Mathieson calls the string of Muslim refugee camps outside the Rakhine capital, Sittwe, an “archipelago of misery.” Many see no alternative but to flee by boat—a perilous journey. Muslims in the region and around the world are watching. Saudi Arabia, which recently began cracking down on foreign labour, has reportedly exempted two groups from immigration scrutiny on the grounds that they are refugees—Palestinians and Burmese Muslims.

Thida Latt, a 35-year-old substitute teacher and a program manager with the MMSY Foundation, a Rangoon-based Muslim youth group, told
Maclean’s of a mother who entered her classroom demanding that her six-year-old daughter be spared sitting next to a kalar, a racial slur for Muslims that goes back to the country’s colonial past. Such things never happened when she was a girl, she says. She ignored the request. “I’m not satisfied by Aung San Suu Kyi,” she says. “I expected her to speak out.”

It is thought that Suu Kyi’s reticence is based on a desire to maintain a broad base of support for the NLD in Burma, where distrust of Muslims is rampant. Yet she remains enormously popular with the masses, and has vast resources of political capital. Many believe she could afford to spend some on the country’s Muslims, which amount to about five per cent of the population.

Instead she has supported other unpopular causes, such as a copper mine once co-owned by Canada’s Ivanhoe Mines, and still backed by a military-controlled Burmese company. Her endorsement may be one way of showing the military her willingness to play ball.

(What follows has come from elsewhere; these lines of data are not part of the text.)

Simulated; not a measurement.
{"formula": "YVO4", "space_group": "I4_1/a", "property": "barrier to an ion's migration", "of": {"ion": "Y", "charge": 3, "mechanism": "vacancy", "path": "the easiest"}, "method": {"name": "r²SCAN in a supercell, on paths from nudged elastic bands in the learned potential PET-MAD", "program": "The DFT code, with UPET 0.3.1 and ASE 3.30 for the paths", "known_error": ""}, "notes": ["The barrier is the least energy, above the lowest form of one isolated vacancy, at which the hops that were found join into an endless path. The energy to make the vacancy, its binding to other defects, and zero-point motion are left out.", "The supercell has 96 atoms and repeats every 10.1 Å, with the crystal's lattice held. The vacancy is made by removing Y³⁺, against a uniform background charge, so no polaron goes with it. A real vacancy may take a lower charge than that.", "The potential's own figures and the size corrections come from structures that the learned potential PET-MAD relaxed and DFT didn't. The potential was trained on r²SCAN, and has no notion of charge.", "Each energy has its own size correction, for the strain between the defect and its periodic copies, which the potential finds in a cell of 192 atoms. By a sum over point charges, the charge's interaction with its copies makes the barrier too high by about 1.4 eV divided by the static permittivity, which wasn't calculated.", "The search follows a limited number of forms and hops, and can miss a lower path.", "Fixed settings of the search for hops, unless a run says otherwise: BFGS relaxes the defect's forms to 0.015 eV/Å or for 150 steps, whichever comes first. Each hop is first relaxed halfway along, in up to 5 of the roomiest ways past the atoms in between. Only hops that may bear on a barrier, and a few more, get a band, by one of those ways. Another way gets one only if its middle lies below that band's top, so a lower way can be missed. A band starts with 5 to 9 images between its ends, and has springs of 1 eV/Å² and the improved tangent. FIRE moves it to 0.3 eV/Å or for 25 steps, and then, with its top image climbing and looser limits for the others, to 0.04 eV/Å or for 80 steps. A band that passes a resting place is split there. A top image that hasn't settled is then moved on its own, by BFGS. A hop is given up if its ends relax to other places, if over 0.12 eV/Å is left on its top image, or if an atom jumps over 2.2 Å between images. In a larger cell BFGS relaxes each form and saddle to 0.01 eV/Å or for 110 steps, with a saddle kept from moving along its unstable mode, or along its band if none is found. It counts as lost there if its fastest atom's distance to one of its 4 nearest neighbours changes by over 0.3 Å. Any band still running 120 minutes into the search is stopped, and so is any relaxation at 180 minutes.", "Fixed settings of the denser bands in PET-MAD: up to 12 hops that still have no saddle, and may decide the easiest path or the barrier that was asked for, get such bands from two starts, and keep the lower. Those have 7 to 35 images between their ends, whatever number the run has set, and springs of 5 eV/Å². FIRE moves them whole for up to 250 steps, and only then do their top images climb, by BFGS. They are given up 220 minutes into the search, and in this potential the search's other two limits on time are 180 minutes longer than usual.", "Fixed settings of DFT's correction of a hop: it takes up to 10 quasi-Newton steps, which start from the potential's force constants and move no atom over 0.2 Å. They end once the next is predicted to change the energy by under 0.02 eV, or 0.06 after the last that is allowed, and that change is added. A saddle whose first forces reach 0.15 eV/Å (rms) is also tested by a step off it, if any step is left.", "The remaining notes are on the crystal's structure and ground state.", "A real form can lie above another if it is made at high pressure or temperature. DFT can also misrank two forms, as r²SCAN puts rutile above anatase, and hcp Co above bcc.", "In our tests on thirteen oxides of pentavalent V, the gap in r²SCAN was from 13% narrower than the measured one to 30% wider, and more often wider."], "structure": {"origin_choice": 2, "cell": {"a": 5.028, "c": 11.203}, "sites": [["Y", "4a", 0, 0.25, 0.125], ["V", "4b", 0, 0.25, 0.625], ["O", "16f", 0.1446, 0.0034, 0.2946]], "relaxed_in": "r²SCAN", "starting_structure": "a calculated one from the Materials Project"}, "values": {"barrier_eV": 2.89, "path_crosses_the_crystal": "in all three directions", "hops_calculated_in_DFT": [{"between": "two Y sites", "length_Å": 3.76, "direction": "along ⟨201⟩", "saddle_above_the_lowest_form_eV": 2.89}], "neighbours_of_the_moving_ion": {"at_the_limiting_saddle": "4 O at 2.05 to 2.27 Å", "nearest_other_atom_there": "O at 2.87 Å", "nearest_O_there_had_they_not_moved": "1.43 to 2.40 Å", "nearest_O_when_it_is_on_its_lattice_site": "8 at 2.37 Å"}, "size_correction_in_the_barrier_eV": -0.11, "by_the_learned_potential_alone": {"barrier_eV": 2.77, "energies_along_the_limiting_hop_without_size_correction_eV": [0.0, 0.42, 1.13, 2.08, 2.88, 1.96, 1.02, 0.35, 0.0], "limiting_hop_bows_by_Å": 0.2}}, "ground_state": {"method": "r²SCAN", "program": "dft", "energy_above_hull_meV_per_atom": 24, "magnetic_order": "none"}, "notes_on_the_results": {"notes": ["On the potential's vacancy and saddle, r²SCAN found forces of 0.12 eV/Å (rms). Relaxing them in r²SCAN moved atoms by up to 0.09 Å. That took 1 step for the vacancy and 1 step for the saddle.", "Of 2 candidate hops, the potential has a finished band for each. With no correction for the cell's size, it has the limiting hop's top at 2.88 eV. The lowest hop that this calculation left to the potential is one of 5.03 Å along a, with its top at 3.68 eV.", "In the supercell the potential has 2.88 eV for the saddle that limits its own easiest path, and on the same structures, with no atom moved, a second potential, PET-OMat, has 2.96 eV.", "The remaining notes are on the crystal's structure and ground state.", "The crystal lies 24 meV per atom above another structure of this formula, a measured one (COD 9009764) in space group I4_1/amd."]}, "run_times": {"this_property": ["The learned potential PET-MAD, relaxations and nudged elastic bands for a vacancy's hops, then single points of the smaller cell in PET-OMat (95 atoms, at least 2 paths, minima and saddles relaxed again with 191 atoms): 2.6 min on 16 vCPUs (Intel Xeon).", "The learned potential PET-MAD, finite-difference Hessian to precondition DFT's steps, 2 runs (95 atoms): 2.6 min each on 4 vCPUs (AMD EPYC).", "r²SCAN single point, 4 runs (95 atoms, 1 k-point, charged cell): 26 to 36 s each on 4 vCPUs (AMD EPYC), summing to 2.2 min.", "Together these used 72 vCPU-minutes."]}}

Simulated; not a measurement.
{"formula": "LaBiOTe2", "space_group": "P4/nmm", "property": "orbital make-up of the electronic states", "method": {"name": "r²SCAN+rVV10, with Löwdin's projections of the states", "program": "our DFT code", "known_error": "In our tests on 61 crystals, our DFT code and VASP agreed within 0.05 eV on a centre and 1 point on a share nine times in ten, but another choice of orbitals often changes a share by 10 to 60% of itself, and typically moves a centre by 0.1 eV, or by 0.3 for an early metal's d and 0.7 for a metal's p."}, "notes": ["Our DFT code projects the states on free atoms' orbitals, made orthogonal by Löwdin's method, and our own script averages over energy, so counts and shares are approximate.", "A shell's centre is the mean energy of the middle 80% of its filled states, over all its element's atoms, and its marks are the means around their 10% and 90% points. Its count includes its share of the bonds, so a formally empty shell has one too.", "What a shell has below the lowest energy that is counted, as in the 2s bands of N, O and F, is left out, so its count can be short.", "Energies are from the valence-band top, and states are counted down to −12 eV, or −17 for Bi 6s and Te 5s. A shell may have gaps between its marks, so its centre is a mean and needn't be a level. Weight in a distant band can pull a mark far out, and the centre too.", "The shares of the highest filled and the lowest empty state are means over any states that are degenerate with them. Those within 0.3 eV can differ, since a flatter band nearby can outweigh that state.", "The rest of the states lies in shells that aren't named, such as most elements' outer s, or in no orbital, as between the atoms. Most metals' empty p shells aren't projected on, so their neighbours' counts and shares take in part of that weight.", "The d shell of La is wide enough to take in part of the neighbours' states, so its weight in the filled states can be too high.", "The f shell of La is empty in the free atom, so its count is mixed in from other states, and its weight in the filled states depends much on the projection.", "These states are calculated without spin–orbit coupling, which would split Bi 6p and Te 5p, and could mix or swap the make-up of the band edges.", "The remaining notes are on the crystal's structure and ground state.", "The ground state's two gaps alone don't show whether spin–orbit coupling has inverted the bands.", "Without spin–orbit coupling, the gap in r²SCAN+rVV10 of a compound of Pb, Bi or Po can be far wider than the real one, as it is in PbTe and Bi₂Te₃.", "With spin–orbit coupling a gap in r²SCAN+rVV10 is usually too narrow, unless the bands are inverted, so it needn't be nearer the real one than the gap without."], "structure": {"origin_choice": 2, "cell": {"a": 4.283, "c": 15.827}, "sites": [["La", "2c", 0.25, 0.25, 0.0721], ["Bi", "2c", 0.25, 0.25, 0.6375], ["O", "2a", 0.75, 0.25, 0], ["Te", "2c", 0.25, 0.25, 0.4049], ["Te", "2c", 0.25, 0.25, 0.8173]], "relaxed_in": "r²SCAN+rVV10", "starting_structure": "a calculated one from the Alexandria database"}, "values": {"filled_shells": {"La 5d": {"electrons_per_atom": 1.3, "centre_eV": -3.06, "lower_mark_eV": -5.6, "upper_mark_eV": -1.0}, "La 4f": {"electrons_per_atom": 0.2, "centre_eV": -2.28, "lower_mark_eV": -3.6, "upper_mark_eV": -0.6}, "Bi 6s": {"electrons_per_atom": 1.9, "centre_eV": -10.79, "lower_mark_eV": -12.8, "upper_mark_eV": -4.6}, "Bi 6p": {"electrons_per_atom": 2.5, "centre_eV": -3.41, "lower_mark_eV": -8.4, "upper_mark_eV": -1.5}, "O 2p": {"electrons_per_atom": 4.7, "centre_eV": -3.01, "lower_mark_eV": -3.7, "upper_mark_eV": -1.9}, "Te 5s": {"electrons_per_atom": 1.8, "centre_eV": -10.32, "lower_mark_eV": -12.3, "upper_mark_eV": -7.9}, "Te 5p": {"electrons_per_atom": 4.4, "centre_eV": -1.75, "lower_mark_eV": -4.0, "upper_mark_eV": -0.4}}, "shares_within_0.3_eV_of_the_valence_band_top_percent": {"Te 5p": 84, "O 2p": 4, "La 5d": 4, "Bi 6s": 3, "Bi 6p": 2, "La 4f": 1, "the rest": 2}, "shares_within_0.3_eV_of_the_conduction_band_bottom_percent": {"Bi 6p": 64, "Te 5p": 23, "La 5d": 4, "Te 5s": 3, "La 4f": 1, "Bi 6s": 1, "O 2p": 1, "the rest": 3}, "shares_of_the_highest_filled_state_percent": {"Te 5p": 86, "O 2p": 9, "La 5d": 3, "La 4f": 1, "the rest": 2}, "shares_of_the_lowest_empty_state_percent": {"Bi 6p": 66, "Te 5p": 23, "La 5d": 6, "La 4f": 2, "O 2p": 1, "the rest": 2}}, "ground_state": {"method": "r²SCAN+rVV10", "program": "our DFT code", "energy_above_hull_meV_per_atom": 66, "magnetic_order": "none"}, "run_times": {"this_property": ["Our DFT code, r²SCAN+rVV10 single point with density of states (10 atoms, 147 k-points, 676-point k-mesh for the density of states): 18 s on 16 vCPUs (AMD EPYC)."]}}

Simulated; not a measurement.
{"formula": "B", "space_group": "R-3m", "property": "point defect", "of": {"defect": "B vacancy", "site": ["B", "18h", 0.1371, 0.8629, 0.1424]}, "method": {"name": "HSE06 supercell at one k-point, with the atoms held where r²SCAN left them after a search in PBEsol, and corrected for its size", "program": "VASP 6.6.1, with our DFT code for the band gap and the permittivities, and pydefect 0.10.1 for the correction", "known_error": "This sort of defect wasn't checked systematically, but donors' levels deeper than 0.1 eV were 0.3 eV from measured ones on average, and anion vacancies' 0.5 eV."}, "notes": ["The remaining notes are on the crystal's structure and ground state.", "The gap in r²SCAN is typically 20 to 30% too narrow, by our tests."], "caution": "The crystal's structure or ground state is in some doubt; see the notes after the results.", "values": {"host_band_gap_eV": 2.1, "stable_charges": [0, -1, -2], "transition_levels": [{"charges": "0/-1", "above_valence_band_eV": 0.5, "below_conduction_band_eV": 1.61}, {"charges": "-1/-2", "above_valence_band_eV": 1.61, "below_conduction_band_eV": 0.49}]}, "structure": {"cell": {"a": 4.899, "c": 12.514}, "sites": [["B", "18h", 0.1185, 0.8815, 0.3914], ["B", "18h", 0.1371, 0.8629, 0.1424]], "relaxed_in": "r²SCAN", "starting_structure": "a measured one from the Crystallography Open Database"}, "ground_state": {"method": "r²SCAN", "program": "our DFT code", "energy_above_hull_meV_per_atom": 0, "magnetic_order": "none"}, "notes_on_the_results": {"notes": ["Charges from +3 to −3 were calculated, in a supercell of 96 atoms whose images lie 9.8 Å apart. There, at one mean-value k-point, away from Γ, VASP relaxed 17 defect structures with PBEsol, and then, with r²SCAN, the best at each charge that the defect held. A relaxation stops, often at its first step in the second functional, once it is predicted to gain under 4 meV more in the first or 8 meV in the second, and that gain is counted. One that runs out of steps may have up to 50 meV left. The size correction (after Kumagai and Oba) uses a static permittivity of 7.4 to 10.1 by axis. Of two sites it is on the one that is lowest at a charge of +1, by 1.30 eV in PBEsol. Its other charges were started only there, and on another site its levels may differ.", "VASP then ran HSE06 on five of the defect's structures and on the perfect cell, with the atoms held. Those are the states that were stable in r²SCAN or might become so, and the hybrid hasn't tested any other charge. The valence-band top is the perfect cell's highest level, moved by r²SCAN's step from its k-point to the true top, and the gap of 2.1 eV is HSE06's by our DFT code.", "As the Fermi level rises through the gap, the defect's charge goes from 0 to −1, then −2. (0/−1) lies 0.50 eV above the valence-band top and 1.61 eV below the conduction-band bottom. (−1/−2) lies 1.61 eV above the valence-band top and 0.49 eV below the conduction-band bottom. No positive state was found to be stable in the gap (though the crossing (+1/0) lies only 0.08 eV inside the valence band).", "Counting from the valence-band top, the study from r²SCAN's energies, in the same gap, has (0/−1) at 0.62 eV; (−1/−2) at 1.60 eV.", "At a charge of 0, with one unpaired electron and 48% of the atoms' spin on three B, its 7 nearest B (at first 1.77 to 2.01 Å away) move by under 0.05 Å on average. At a charge of −1, its 7 nearest B (at first 1.77 to 2.01 Å away) move by up to 0.1 Å outwards and 0.3 Å inwards. At a charge of −2, with one unpaired electron and 48% of the atoms' spin on three B, its 7 nearest B (at first 1.77 to 2.01 Å away) move by under 0.05 Å on average.", "The remaining notes are on the crystal's structure and ground state.", "Learned potentials relaxed some other structures of this formula and put them higher, and DFT didn't calculate them, so one may still be lower."]}, "run_times": {"this_property": ["Our DFT code, r²SCAN single point (12 atoms, 5×5×5 k-mesh): 3 s on 4 vCPUs (AMD EPYC).", "Our DFT code, HSE06 single point with band energies (12 atoms, 5×5×5 k-mesh, bands at 5 k-points): 15 s on 16 vCPUs (AMD EPYC).", "Our DFT code, r²SCAN single point with band energies (12 atoms, 6×6×6 k-mesh, bands at 4 k-points): 8 s on 4 vCPUs (Intel Xeon).", "Our DFT code, r²SCAN DFPT Γ-point phonons, permittivity and Born charges with their ground state (12 atoms, 6×6×6 k-mesh, 6×6×6 k-mesh for the density and further k-points of its own for the field's response): 7 s on 16 vCPUs (AMD EPYC).", "pydefect, finite-size charge corrections, 22 runs: 2 to 3 s each on 4 vCPUs (Intel Xeon), summing to 45 s.", "Its runs, timed or not, include those on the perfect crystal, and the semilocal search for the defect's structures."]}}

For it is with the military, whether or not the constitution gets changed, that she will have to work—in the event she cannot be president, perhaps in a power-sharing arrangement. “It is a cold, calculated political approach,” Mathieson says. “Everyone’s kind of realizing she’s a petulant politician.”

That interpretation of her conduct throws into question the genuineness of her past commitments. “It looks like human rights was a tool used by both Aung San Suu Kyi and all the opposition to get international support and sanctions during the military regime,” says Chris Lewa, director of the Arakan Project, a humanitarian group that works for Rohingya rights. “Suddenly now the talk is no longer about human rights—which is a bit sad.”